The reason why this question comes so regularly to the fore is that it is all too easy to quote Newman selectively and out of context, especially since he expresses himself with such vigorous distinctness and trenchancy.
For example, one can quote his forthright statement in the Apologia that dogma was the “fundamental principle” of his religion – “I know no other religion”, or his insistence in the speech he made on being made a cardinal that “for 30, 40, 50 years I have resisted to the best of my powers the spirit of liberalism in religion” – and conclude from these two uncompromising statements that Newman was extremely conservative and traditionalist.
On the other hand, one might quote Newman’s famous words, “I shall drink – to the Pope, if you please – still, to Conscience first, and to the Pope afterwards”; or his downright assertion: “Theology is the fundamental and regulating principle of the whole Church system” – and conclude that Newman was a forerunner of the liberal, “spirit of Vatican II” kind of theologian who justifies dissent from Church teachings and advocates a parallel magisterium of the theologians.

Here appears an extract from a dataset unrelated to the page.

When Mg2CdZn3O6 [C2] is calculated with SevenNet-0 (machine-learned potential), the formation energy is -1.78 eV per atom. When the α-quartz SiO2(0001) surface [P3_221] (9.1 Å thick) is calculated with SevenNet-0+D3(BJ) (machine-learned potential), the surface energy is 2.42 J/m². As measured, SiO2 (quartz, P3121) has a mean surface energy of 0.78 J/m² (powder). When Mn substituting for Li in rock-salt LiBr [Fm-3m] (3.7% Mn) is calculated with DFT (PBE) (remark: doubtful: the moment doesn't fit the electron count, so bands are partly filled on this k-mesh), the net spin moment of the cell is 4.25 μB and the largest spin moment on one atom is 3.682 μB. We ran DFT (PBEsol) on the CdZnSSe(11-20) surface [P3m1] (6.1 Å thick) and found that its electron affinity is 3.89 eV. When a sheet of ScSbSeTe2 [R3m] (3 layers) is calculated with PBE+D3(BJ), the cleavage energy is 0.81 J/m². We ran HSE06@PBE on a 2D slab of r-BN (3 ML) and found that its calculated band gap is 5.54 eV. Experimentally, BN (R3m) has an optical gap of 6.15 eV (film, 1 layer, 4 K, deep-UV reflectance contrast). When the Ba2PdO3(100) surface [Immm] (9.7 Å thick) is calculated with DFT (PBE), the density of states within about 0.2 eV of the Fermi level is 0.323 states/eV per atom. We ran r2SCAN meta-GGA on selenium substituting for carbon (next to 3 Nb and 3 W) in NbWC2 [P-6m2] (sublattice concentration 1/16) and found that its lattice constant a is 3.137 Å, its lattice constant c is 10.78 Å, its mean distance from the doped site to its 6 nearest neighbours is 2.512 Å and its change in volume per atom is 4.325 %. We ran MACE-MPA-0 (machine-learned potential) on a neutral platinum vacancy in Ti2PtNiSi2 [Pmn2_1] (24-atom host supercell, chemical potentials taken from the elemental phases) and found that its formation energy is 2.65 eV. When WS2 [P6_3/mmc] is calculated with HSE06 hybrid DFT, the calculated band gap is 1.46 eV. Experimentally, it has a band gap of 1.4 eV (layered van der Waals crystal, 300 K, ionic liquid-gated ambipolar transistor transfer curves). We ran DFT (PBE) on the ZnSnO3(001) surface [C2/m] (22.9 Å thick) and found that its mean distance to the nearest neighbour is 1.993 Å, its distance between the film's outermost nuclei is 22.07 Å and its shortest distance between two atoms is 1.890 Å. We ran HSE06@PBE on the rock-salt CsCl(001) surface [Fm-3m] (10.3 Å thick) and found that its electron affinity is 0.88 eV. We ran DFT-LDA on SnPb3S4 [Pm-3m] and found that its formation energy is -0.57 eV per atom. When As substituting for Se (6-fold site) in a sheet of Sb4SSe2Te3 (1 in 4) is calculated with DFT-LDA (remark: doubtful), the net spin moment of the cell is 0.333 μB and the largest spin moment on one atom is 0.098 μB. When the GeSb2Se4(11-20) surface [R-3m] (7.6 Å thick) is calculated with DFT (PBEsol), the ionization potential is 4.80 eV. When the TiSiC2(11-20) surface [P6_3mc] (4.8 Å thick) is calculated with DFT (PBEsol), the ionization potential is 4.48 eV. We ran PET-OMAD-S (machine-learned potential) on LaB6 [Pm-3m] and found that its volume is 10.3 Å³ per atom. When it is measured, the volume is 10.26 Å³/atom (diffraction). When W2Mo2S7Te [Cm] is calculated with GFN1-xTB (tight binding) (remark: doubtful: it relaxed to a cell whose proportions differ from the given one's by over 8%), the calculated widest gap near the Fermi level is 1.254 eV and the calculated gap between filled and empty levels is 1.254 eV. When a 2D slab of Sb2Se2Te [R3m] (1-layer-thick film) is calculated with DFT (PBE) (remark: doubtful), the electron affinity is 3.93 eV. When the MnFe(101) surface [P4/mmm] (9.9 Å thick) is calculated with DFT-LDA (remark: doubtful: it includes the strain energy of another functional's geometry), the surface energy is 3.25 J/m². When phosphorus substituting for oxygen in a sheet of H2CdO2 (7.14% P-doped) is calculated with DFT-LDA (remark: doubtful), the work function is 3.40 eV. We ran DFT-LDA on the (11-20) surface of NaCrSe2 [R-3m] (5.5 Å film) and found that its work function is 4.14 eV. When the S-phase MgCuAl2(001) surface (3.5 Å thick) is calculated with r2SCAN meta-GGA, the density of states within about 0.2 eV of the Fermi level is 0.714 states/eV per atom. We ran GLLB-SC on the wurtzite SiC(10-10) surface (5.4-Å-thick slab passivated with hydrogen) and found that its calculated band gap is 5.42 eV. In experiments on bulk SiC (2H, P63mc), the band gap is 3.33 eV.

The truth is that Newman was neither simply conservative nor liberal. He is best described as a conservative radical or reformer. This is true both of his Anglican and his Catholic periods. For example, his first book, The Arians of the Fourth Century, was clearly aimed at their contemporary equivalent, liberal Anglicans and Protestants, in cahoots with the Whig government that was threatening to force reforms on the Church of England. And yet the conservative editors of the theological library for which the book was intended were alarmed by the radicalism of several of Newman’s ideas. Similarly, the last chapter of the Apologia on the one hand unequivocally upholds the authority of the magisterium, but on the other unequivocally defends the legitimate freedom of theologians.
The second reason I wrote the book was that, while much has been written about how Newman anticipated Vatican II, I wanted rather to consider how he would have responded to the Council’s documents and what his view of their post-conciliar interpretation and implementation would be.